▶ _EXERCISE DIRECTIONS_:
Reply with nothing but the number of lines in the data below where the word "harmonic" occurs.

▶ _DATA SHOWN_:
>>>>>
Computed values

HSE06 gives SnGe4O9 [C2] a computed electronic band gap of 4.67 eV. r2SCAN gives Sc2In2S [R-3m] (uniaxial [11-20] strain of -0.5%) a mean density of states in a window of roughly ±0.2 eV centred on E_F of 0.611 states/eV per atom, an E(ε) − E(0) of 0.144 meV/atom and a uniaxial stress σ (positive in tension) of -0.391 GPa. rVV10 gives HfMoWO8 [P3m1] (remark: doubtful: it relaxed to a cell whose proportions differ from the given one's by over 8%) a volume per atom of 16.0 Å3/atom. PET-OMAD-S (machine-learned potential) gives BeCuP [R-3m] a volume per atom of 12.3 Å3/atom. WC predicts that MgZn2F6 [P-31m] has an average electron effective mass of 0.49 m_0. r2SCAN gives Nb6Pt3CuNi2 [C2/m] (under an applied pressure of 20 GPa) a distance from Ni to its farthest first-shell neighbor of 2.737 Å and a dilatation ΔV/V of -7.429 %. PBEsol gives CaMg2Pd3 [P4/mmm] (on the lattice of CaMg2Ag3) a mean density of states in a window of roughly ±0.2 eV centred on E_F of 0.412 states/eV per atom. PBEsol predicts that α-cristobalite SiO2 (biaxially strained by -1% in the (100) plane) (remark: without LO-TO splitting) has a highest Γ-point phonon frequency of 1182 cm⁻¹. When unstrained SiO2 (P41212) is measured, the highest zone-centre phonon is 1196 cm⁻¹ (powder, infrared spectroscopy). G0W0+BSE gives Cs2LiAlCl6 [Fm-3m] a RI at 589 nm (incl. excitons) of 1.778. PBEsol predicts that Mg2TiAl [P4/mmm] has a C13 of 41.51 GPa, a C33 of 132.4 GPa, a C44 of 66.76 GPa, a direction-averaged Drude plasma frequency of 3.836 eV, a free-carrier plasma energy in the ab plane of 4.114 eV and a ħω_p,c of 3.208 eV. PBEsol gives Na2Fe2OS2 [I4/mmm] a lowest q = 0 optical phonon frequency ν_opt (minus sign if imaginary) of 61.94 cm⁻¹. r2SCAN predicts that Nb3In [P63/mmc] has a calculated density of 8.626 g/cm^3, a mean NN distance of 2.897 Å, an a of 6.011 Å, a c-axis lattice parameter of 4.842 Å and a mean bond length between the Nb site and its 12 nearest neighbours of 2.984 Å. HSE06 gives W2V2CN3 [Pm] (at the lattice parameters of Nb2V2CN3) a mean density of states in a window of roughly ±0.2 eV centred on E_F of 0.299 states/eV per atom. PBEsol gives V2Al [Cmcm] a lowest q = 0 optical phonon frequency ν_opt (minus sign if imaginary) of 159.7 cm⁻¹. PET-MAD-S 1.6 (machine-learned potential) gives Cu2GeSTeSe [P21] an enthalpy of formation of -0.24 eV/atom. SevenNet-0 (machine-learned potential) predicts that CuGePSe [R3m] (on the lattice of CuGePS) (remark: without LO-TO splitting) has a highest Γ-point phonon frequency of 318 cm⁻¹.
<<<<<
>>>>>
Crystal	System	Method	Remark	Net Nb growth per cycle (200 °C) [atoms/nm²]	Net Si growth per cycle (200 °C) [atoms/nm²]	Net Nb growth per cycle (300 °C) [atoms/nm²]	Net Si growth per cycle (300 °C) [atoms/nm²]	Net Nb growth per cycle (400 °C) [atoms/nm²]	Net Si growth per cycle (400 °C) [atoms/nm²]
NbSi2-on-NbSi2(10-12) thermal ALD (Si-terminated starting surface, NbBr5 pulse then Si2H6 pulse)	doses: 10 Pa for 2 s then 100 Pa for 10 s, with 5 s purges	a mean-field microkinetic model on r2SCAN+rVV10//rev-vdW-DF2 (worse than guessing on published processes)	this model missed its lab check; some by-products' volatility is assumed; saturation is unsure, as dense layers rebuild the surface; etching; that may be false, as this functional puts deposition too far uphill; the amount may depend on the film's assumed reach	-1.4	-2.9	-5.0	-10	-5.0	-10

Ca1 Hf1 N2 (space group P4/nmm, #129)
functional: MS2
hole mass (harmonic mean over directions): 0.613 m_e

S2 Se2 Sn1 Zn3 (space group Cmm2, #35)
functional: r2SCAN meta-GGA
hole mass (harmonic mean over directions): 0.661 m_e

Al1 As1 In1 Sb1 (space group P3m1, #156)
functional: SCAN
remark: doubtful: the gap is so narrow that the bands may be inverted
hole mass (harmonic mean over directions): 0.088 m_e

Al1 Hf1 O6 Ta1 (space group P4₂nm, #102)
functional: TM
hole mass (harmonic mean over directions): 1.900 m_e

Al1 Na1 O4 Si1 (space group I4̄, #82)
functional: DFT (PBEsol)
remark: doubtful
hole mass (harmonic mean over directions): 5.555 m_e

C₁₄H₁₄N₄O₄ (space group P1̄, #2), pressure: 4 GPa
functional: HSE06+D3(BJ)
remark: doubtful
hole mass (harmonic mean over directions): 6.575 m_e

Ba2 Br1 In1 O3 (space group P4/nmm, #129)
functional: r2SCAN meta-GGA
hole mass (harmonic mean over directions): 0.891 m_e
<<<<<
▶ _ANSWER BELOW_:
7